§ Problem statement: Return every line below in which "structures" appears.

Saved data entries
----------------------------------------
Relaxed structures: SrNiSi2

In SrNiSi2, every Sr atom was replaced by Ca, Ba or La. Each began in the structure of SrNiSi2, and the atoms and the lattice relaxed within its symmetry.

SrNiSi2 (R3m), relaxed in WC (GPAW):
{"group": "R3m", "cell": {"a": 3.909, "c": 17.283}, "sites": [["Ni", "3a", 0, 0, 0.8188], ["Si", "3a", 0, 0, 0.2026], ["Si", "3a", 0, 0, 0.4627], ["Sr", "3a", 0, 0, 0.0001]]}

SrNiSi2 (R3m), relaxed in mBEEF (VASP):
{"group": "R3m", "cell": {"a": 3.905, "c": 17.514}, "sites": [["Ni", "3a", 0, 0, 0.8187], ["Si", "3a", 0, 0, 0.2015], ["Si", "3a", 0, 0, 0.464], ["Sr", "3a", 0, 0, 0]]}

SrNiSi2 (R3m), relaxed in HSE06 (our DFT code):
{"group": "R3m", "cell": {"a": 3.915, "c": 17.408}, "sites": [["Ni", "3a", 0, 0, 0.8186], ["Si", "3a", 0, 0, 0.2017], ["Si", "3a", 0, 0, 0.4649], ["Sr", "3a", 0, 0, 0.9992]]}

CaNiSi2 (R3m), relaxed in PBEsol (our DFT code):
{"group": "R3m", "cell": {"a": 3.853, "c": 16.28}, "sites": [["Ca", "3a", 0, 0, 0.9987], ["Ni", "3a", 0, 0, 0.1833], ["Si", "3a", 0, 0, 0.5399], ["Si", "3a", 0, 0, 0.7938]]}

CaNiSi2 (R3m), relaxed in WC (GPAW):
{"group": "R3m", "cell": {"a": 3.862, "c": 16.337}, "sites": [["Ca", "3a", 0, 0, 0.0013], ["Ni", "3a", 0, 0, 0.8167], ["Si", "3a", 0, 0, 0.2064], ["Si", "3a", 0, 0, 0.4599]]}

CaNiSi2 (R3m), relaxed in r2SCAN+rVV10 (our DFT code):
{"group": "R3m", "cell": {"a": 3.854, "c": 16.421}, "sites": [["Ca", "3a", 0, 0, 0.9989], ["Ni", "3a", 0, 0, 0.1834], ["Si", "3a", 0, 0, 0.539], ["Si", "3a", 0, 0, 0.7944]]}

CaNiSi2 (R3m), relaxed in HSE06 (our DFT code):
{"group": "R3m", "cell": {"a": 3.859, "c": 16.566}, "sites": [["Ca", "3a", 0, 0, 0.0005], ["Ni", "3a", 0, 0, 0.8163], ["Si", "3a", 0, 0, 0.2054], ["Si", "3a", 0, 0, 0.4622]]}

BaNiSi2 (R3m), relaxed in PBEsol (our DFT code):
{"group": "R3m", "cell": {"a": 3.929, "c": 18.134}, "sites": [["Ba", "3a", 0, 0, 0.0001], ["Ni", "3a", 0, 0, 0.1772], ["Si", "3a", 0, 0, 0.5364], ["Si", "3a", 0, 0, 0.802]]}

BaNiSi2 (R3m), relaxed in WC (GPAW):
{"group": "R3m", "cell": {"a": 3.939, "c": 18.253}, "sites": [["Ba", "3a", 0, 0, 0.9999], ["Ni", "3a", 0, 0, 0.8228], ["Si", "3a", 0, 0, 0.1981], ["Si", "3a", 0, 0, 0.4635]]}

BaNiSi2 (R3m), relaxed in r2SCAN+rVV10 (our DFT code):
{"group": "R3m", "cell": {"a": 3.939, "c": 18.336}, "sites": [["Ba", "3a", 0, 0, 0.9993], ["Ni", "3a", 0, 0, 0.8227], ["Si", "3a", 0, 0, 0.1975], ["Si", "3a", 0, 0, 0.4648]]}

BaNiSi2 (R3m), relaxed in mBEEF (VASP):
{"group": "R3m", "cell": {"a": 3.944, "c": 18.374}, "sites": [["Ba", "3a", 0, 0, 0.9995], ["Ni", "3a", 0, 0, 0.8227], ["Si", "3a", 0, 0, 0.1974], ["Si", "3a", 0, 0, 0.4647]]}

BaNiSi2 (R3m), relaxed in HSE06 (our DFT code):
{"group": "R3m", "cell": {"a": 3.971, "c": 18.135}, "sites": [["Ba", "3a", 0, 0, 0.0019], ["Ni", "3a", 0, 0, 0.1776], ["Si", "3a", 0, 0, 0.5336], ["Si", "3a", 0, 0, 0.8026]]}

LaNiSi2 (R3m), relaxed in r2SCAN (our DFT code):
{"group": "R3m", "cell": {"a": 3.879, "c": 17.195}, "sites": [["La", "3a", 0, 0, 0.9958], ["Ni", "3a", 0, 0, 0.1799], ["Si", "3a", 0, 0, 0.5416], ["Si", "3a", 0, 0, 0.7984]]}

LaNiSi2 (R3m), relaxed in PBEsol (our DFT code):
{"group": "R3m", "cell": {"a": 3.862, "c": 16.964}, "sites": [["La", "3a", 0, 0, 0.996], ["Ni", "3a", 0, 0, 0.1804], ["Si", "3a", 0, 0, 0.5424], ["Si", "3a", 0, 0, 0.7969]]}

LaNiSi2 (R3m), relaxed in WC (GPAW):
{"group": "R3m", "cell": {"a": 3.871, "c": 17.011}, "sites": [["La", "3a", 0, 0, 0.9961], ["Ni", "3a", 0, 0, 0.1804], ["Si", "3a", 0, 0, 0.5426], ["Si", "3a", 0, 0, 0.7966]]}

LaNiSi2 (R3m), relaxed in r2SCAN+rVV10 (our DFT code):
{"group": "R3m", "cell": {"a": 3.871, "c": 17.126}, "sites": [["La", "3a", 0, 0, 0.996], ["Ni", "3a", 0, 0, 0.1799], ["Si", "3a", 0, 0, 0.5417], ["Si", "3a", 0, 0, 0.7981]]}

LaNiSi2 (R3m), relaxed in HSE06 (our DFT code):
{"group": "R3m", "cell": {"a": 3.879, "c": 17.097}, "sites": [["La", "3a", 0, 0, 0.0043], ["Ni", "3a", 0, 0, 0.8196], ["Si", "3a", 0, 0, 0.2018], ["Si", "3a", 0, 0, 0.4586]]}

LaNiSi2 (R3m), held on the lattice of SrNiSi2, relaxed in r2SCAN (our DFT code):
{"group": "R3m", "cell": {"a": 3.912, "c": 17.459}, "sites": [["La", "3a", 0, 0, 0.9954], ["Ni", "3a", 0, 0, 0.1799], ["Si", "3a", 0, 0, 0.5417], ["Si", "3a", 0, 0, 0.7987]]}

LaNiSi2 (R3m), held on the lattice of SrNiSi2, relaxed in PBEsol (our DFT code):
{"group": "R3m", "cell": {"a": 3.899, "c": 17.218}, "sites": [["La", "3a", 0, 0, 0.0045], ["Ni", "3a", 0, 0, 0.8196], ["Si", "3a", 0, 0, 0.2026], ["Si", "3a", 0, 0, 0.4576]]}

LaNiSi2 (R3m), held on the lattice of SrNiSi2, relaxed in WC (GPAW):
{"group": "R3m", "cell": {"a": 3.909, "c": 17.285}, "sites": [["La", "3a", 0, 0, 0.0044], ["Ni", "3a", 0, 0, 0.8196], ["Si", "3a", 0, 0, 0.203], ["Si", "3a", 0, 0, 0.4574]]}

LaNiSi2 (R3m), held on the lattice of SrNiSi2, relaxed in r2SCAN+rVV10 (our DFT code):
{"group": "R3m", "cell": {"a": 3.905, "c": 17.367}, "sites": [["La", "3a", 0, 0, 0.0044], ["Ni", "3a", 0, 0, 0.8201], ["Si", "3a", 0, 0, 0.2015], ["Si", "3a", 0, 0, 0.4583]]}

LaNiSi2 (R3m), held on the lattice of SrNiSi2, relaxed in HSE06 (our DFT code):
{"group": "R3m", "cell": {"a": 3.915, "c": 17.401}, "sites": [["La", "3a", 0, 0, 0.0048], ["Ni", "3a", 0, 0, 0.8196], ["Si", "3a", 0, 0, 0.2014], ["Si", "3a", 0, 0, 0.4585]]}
----------------------------------------
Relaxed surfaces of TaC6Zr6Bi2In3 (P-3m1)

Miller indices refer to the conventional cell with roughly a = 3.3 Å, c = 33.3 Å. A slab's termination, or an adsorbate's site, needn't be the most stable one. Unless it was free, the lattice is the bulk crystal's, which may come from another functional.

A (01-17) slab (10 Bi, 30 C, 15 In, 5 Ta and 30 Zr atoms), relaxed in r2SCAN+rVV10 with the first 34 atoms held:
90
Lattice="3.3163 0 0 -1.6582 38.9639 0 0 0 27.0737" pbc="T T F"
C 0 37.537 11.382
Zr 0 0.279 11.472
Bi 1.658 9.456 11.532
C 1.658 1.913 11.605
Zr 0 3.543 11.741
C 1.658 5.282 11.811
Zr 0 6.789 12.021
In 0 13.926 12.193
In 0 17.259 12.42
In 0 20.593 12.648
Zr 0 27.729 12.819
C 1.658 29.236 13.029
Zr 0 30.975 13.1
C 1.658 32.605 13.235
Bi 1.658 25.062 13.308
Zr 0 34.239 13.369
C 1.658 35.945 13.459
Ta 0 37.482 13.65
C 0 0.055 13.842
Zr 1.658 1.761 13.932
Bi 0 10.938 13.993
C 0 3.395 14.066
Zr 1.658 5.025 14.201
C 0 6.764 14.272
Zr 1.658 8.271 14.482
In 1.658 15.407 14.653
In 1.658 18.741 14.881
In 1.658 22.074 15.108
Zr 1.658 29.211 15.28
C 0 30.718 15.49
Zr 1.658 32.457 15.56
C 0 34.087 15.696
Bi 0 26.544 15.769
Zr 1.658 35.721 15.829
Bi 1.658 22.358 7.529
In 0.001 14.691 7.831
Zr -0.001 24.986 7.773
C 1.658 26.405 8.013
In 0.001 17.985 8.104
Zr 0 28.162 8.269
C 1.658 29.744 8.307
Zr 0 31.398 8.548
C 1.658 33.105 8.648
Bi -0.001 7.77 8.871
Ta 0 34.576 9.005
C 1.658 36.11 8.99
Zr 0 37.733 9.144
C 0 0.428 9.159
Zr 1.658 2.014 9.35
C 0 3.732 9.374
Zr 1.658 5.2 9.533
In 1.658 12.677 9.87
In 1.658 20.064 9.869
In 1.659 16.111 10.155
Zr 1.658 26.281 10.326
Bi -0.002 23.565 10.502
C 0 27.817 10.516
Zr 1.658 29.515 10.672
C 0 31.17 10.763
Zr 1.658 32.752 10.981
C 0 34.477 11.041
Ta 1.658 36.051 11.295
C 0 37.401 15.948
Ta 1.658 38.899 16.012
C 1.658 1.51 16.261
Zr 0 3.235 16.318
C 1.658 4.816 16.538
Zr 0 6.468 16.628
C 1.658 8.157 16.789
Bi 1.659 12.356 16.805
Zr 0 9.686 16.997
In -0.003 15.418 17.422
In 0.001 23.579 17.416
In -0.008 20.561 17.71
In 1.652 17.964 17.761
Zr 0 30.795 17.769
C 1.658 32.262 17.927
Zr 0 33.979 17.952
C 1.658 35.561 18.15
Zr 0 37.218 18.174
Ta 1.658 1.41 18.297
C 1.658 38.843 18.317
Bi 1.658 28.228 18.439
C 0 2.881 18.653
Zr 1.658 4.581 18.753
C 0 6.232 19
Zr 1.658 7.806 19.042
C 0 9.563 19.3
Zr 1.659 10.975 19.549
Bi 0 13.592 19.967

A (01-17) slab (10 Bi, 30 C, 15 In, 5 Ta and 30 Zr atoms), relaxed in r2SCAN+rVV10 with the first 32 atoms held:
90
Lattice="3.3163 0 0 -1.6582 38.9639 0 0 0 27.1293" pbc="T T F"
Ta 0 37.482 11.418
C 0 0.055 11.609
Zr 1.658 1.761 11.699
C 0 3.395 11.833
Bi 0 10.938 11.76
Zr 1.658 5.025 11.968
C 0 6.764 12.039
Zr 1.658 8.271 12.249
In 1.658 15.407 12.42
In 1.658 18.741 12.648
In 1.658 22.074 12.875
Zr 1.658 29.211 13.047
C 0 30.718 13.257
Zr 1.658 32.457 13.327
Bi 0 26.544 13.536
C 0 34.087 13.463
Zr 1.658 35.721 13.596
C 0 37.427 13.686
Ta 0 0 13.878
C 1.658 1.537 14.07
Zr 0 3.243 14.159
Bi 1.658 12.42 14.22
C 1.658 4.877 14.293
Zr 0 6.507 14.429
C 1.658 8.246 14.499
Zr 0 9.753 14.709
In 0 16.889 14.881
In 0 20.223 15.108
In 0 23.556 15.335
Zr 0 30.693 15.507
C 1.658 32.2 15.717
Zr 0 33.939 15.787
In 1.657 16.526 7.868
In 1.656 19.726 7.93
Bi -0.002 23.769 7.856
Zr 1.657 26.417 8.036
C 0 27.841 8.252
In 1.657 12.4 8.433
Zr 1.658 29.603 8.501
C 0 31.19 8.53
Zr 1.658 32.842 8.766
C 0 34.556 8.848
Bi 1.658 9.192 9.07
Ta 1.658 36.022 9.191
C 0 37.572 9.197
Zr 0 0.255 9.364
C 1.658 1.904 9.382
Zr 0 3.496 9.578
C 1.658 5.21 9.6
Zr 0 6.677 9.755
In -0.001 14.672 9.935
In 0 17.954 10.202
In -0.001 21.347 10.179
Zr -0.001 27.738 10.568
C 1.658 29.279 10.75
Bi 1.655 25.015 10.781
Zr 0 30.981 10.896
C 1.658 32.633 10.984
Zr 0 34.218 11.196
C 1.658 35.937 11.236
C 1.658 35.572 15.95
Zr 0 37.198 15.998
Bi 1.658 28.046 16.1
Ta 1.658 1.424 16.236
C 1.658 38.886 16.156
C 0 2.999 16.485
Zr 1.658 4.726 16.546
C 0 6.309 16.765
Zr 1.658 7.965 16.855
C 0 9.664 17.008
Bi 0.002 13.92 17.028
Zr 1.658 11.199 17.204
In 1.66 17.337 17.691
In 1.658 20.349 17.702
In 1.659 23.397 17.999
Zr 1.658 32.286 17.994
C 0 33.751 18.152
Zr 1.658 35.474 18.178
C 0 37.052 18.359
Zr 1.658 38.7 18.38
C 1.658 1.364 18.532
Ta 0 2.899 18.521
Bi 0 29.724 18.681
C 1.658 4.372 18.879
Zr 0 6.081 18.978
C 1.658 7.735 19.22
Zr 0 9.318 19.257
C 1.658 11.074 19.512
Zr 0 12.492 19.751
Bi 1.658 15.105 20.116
----------------------------------------
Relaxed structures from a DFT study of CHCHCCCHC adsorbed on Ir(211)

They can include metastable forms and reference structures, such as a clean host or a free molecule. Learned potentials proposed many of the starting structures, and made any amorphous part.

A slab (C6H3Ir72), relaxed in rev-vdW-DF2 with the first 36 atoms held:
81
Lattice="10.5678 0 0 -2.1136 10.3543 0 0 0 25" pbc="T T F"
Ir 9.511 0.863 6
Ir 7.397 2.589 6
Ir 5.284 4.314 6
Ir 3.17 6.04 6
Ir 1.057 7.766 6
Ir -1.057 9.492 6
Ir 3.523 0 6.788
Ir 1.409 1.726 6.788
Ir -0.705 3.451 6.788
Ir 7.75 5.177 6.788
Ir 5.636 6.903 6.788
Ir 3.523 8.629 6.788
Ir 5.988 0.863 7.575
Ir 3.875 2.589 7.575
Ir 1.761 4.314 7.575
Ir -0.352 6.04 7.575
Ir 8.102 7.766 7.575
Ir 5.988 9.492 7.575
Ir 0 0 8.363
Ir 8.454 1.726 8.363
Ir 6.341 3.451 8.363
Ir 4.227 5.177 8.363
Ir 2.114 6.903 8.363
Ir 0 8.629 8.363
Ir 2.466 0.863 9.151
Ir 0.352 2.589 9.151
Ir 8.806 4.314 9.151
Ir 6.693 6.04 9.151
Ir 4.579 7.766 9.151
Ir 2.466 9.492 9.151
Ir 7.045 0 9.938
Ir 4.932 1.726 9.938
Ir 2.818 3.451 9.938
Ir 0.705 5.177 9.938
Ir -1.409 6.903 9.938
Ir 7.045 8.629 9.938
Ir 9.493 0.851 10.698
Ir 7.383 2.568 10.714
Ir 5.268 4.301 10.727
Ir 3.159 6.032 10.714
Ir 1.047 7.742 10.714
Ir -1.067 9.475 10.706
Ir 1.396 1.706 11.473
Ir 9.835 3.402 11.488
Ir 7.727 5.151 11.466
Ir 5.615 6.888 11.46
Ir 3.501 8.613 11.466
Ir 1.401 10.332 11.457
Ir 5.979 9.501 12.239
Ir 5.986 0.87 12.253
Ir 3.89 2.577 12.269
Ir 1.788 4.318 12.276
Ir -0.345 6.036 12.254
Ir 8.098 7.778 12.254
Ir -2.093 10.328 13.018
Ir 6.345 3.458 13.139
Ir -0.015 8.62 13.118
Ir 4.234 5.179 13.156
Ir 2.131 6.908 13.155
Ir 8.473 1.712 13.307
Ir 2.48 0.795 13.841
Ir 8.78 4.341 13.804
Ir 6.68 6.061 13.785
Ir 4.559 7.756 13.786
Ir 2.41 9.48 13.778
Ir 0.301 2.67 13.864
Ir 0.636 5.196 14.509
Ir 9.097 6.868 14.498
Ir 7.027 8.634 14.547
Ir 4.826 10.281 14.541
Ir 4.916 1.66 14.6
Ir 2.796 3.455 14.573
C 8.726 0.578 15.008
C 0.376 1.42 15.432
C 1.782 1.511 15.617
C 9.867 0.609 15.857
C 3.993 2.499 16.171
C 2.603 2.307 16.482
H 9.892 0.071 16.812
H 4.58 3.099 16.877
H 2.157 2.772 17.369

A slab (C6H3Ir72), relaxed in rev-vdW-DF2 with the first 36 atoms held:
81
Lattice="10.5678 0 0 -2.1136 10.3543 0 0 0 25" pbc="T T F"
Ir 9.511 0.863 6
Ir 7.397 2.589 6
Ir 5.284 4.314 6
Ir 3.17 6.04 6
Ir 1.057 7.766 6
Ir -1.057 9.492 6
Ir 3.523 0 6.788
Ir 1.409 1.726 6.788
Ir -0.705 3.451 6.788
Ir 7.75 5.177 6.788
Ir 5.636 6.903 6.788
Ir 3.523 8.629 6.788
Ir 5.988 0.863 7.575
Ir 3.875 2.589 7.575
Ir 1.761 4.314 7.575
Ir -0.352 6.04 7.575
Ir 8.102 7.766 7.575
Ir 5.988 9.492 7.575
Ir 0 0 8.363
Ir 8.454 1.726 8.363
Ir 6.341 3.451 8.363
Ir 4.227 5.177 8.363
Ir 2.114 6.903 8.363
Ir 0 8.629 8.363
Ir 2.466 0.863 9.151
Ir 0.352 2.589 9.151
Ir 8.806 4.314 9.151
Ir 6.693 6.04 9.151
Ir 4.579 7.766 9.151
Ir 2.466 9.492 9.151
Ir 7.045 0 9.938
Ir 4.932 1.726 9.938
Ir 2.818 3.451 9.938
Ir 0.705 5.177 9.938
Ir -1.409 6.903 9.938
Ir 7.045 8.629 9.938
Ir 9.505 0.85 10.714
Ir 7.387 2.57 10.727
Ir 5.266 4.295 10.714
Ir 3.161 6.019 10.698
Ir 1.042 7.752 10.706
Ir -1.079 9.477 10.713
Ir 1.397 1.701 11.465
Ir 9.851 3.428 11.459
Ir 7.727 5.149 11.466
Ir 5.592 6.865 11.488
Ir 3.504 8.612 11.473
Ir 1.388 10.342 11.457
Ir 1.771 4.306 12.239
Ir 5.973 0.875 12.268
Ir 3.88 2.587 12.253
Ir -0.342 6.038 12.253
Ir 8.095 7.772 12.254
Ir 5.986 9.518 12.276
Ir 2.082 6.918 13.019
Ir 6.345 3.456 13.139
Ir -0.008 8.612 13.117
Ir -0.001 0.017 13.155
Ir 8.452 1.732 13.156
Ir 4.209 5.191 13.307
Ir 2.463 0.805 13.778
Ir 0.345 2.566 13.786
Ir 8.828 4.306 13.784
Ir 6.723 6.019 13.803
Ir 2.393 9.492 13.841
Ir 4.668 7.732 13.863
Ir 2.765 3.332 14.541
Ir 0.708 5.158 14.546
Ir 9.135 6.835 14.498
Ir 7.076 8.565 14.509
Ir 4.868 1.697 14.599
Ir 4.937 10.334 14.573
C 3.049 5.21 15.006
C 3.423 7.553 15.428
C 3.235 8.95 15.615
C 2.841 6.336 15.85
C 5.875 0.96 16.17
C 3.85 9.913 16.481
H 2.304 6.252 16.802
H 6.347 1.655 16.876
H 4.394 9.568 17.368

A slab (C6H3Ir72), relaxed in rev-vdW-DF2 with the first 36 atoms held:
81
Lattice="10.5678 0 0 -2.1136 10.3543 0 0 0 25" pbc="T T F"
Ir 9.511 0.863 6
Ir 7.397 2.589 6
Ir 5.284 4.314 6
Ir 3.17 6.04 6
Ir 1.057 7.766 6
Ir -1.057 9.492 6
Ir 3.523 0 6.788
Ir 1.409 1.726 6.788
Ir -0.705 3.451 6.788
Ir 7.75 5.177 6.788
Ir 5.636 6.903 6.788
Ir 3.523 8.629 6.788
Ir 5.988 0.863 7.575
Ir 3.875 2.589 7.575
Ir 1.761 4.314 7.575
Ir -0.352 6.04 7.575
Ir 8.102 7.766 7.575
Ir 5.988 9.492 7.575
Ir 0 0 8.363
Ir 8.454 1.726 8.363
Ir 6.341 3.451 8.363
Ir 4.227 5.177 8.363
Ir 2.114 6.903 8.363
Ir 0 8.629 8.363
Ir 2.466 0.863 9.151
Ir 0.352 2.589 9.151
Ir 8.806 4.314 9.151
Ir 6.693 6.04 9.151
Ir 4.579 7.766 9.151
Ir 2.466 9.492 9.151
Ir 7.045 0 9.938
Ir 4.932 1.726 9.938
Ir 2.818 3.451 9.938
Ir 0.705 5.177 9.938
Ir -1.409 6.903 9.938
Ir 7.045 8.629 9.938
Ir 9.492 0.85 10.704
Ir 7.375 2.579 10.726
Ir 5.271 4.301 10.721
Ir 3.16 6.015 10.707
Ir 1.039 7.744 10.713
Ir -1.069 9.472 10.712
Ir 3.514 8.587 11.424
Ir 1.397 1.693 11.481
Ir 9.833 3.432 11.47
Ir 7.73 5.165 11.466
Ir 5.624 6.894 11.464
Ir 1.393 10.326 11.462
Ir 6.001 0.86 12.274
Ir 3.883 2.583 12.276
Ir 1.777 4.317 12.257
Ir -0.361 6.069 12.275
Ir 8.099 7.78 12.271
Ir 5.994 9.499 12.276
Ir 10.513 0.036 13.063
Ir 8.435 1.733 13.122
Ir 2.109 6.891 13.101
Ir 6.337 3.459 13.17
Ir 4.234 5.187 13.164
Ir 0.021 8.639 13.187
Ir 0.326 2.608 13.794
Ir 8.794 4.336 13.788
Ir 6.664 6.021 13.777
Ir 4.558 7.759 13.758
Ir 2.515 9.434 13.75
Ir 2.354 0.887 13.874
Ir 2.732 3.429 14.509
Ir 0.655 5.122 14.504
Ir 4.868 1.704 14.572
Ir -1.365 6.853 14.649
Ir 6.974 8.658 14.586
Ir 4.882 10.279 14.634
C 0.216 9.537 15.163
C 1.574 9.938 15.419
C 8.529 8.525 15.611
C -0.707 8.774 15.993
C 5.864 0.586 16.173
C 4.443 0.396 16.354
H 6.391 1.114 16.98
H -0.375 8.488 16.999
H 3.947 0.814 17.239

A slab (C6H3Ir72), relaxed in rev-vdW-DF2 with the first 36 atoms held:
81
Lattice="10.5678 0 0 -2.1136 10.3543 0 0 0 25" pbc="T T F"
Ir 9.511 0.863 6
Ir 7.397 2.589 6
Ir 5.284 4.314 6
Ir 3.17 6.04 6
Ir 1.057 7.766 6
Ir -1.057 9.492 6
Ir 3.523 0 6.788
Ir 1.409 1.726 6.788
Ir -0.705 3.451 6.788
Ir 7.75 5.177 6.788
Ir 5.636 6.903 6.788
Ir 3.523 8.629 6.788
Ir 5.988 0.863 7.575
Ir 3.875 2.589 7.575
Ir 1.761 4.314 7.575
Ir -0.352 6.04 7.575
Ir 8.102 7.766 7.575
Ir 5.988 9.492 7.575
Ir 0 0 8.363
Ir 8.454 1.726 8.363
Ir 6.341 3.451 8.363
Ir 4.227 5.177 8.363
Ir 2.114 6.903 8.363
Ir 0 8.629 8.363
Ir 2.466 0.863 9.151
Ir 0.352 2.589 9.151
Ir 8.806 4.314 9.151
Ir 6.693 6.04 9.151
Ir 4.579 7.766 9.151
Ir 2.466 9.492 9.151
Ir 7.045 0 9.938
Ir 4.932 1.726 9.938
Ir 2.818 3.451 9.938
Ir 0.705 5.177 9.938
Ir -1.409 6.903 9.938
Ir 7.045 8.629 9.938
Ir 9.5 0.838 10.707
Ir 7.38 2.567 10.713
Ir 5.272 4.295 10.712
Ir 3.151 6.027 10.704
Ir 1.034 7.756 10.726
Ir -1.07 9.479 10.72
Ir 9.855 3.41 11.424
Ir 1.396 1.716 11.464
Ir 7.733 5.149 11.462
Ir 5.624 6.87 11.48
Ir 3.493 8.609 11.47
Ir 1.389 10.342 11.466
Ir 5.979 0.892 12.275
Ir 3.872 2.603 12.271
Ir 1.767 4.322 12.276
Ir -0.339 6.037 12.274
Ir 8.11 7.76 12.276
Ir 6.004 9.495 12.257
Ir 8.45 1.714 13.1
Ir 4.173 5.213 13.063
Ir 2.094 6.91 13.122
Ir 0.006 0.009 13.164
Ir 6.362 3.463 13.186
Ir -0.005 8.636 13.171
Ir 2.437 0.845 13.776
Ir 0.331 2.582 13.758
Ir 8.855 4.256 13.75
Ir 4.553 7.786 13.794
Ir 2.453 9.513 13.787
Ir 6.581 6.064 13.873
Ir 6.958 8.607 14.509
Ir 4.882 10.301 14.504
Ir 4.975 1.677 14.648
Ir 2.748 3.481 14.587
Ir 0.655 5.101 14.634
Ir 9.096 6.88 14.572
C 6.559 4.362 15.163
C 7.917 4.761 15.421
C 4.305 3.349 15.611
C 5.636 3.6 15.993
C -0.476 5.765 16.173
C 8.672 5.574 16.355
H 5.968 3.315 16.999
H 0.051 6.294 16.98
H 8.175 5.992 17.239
----------------------------------------
§ Your response:
Relaxed structures: SrNiSi2
Relaxed structures from a DFT study of CHCHCCCHC adsorbed on Ir(211)
They can include metastable forms and reference structures, such as a clean host or a free molecule. Learned potentials proposed many of the starting structures, and made any amorphous part.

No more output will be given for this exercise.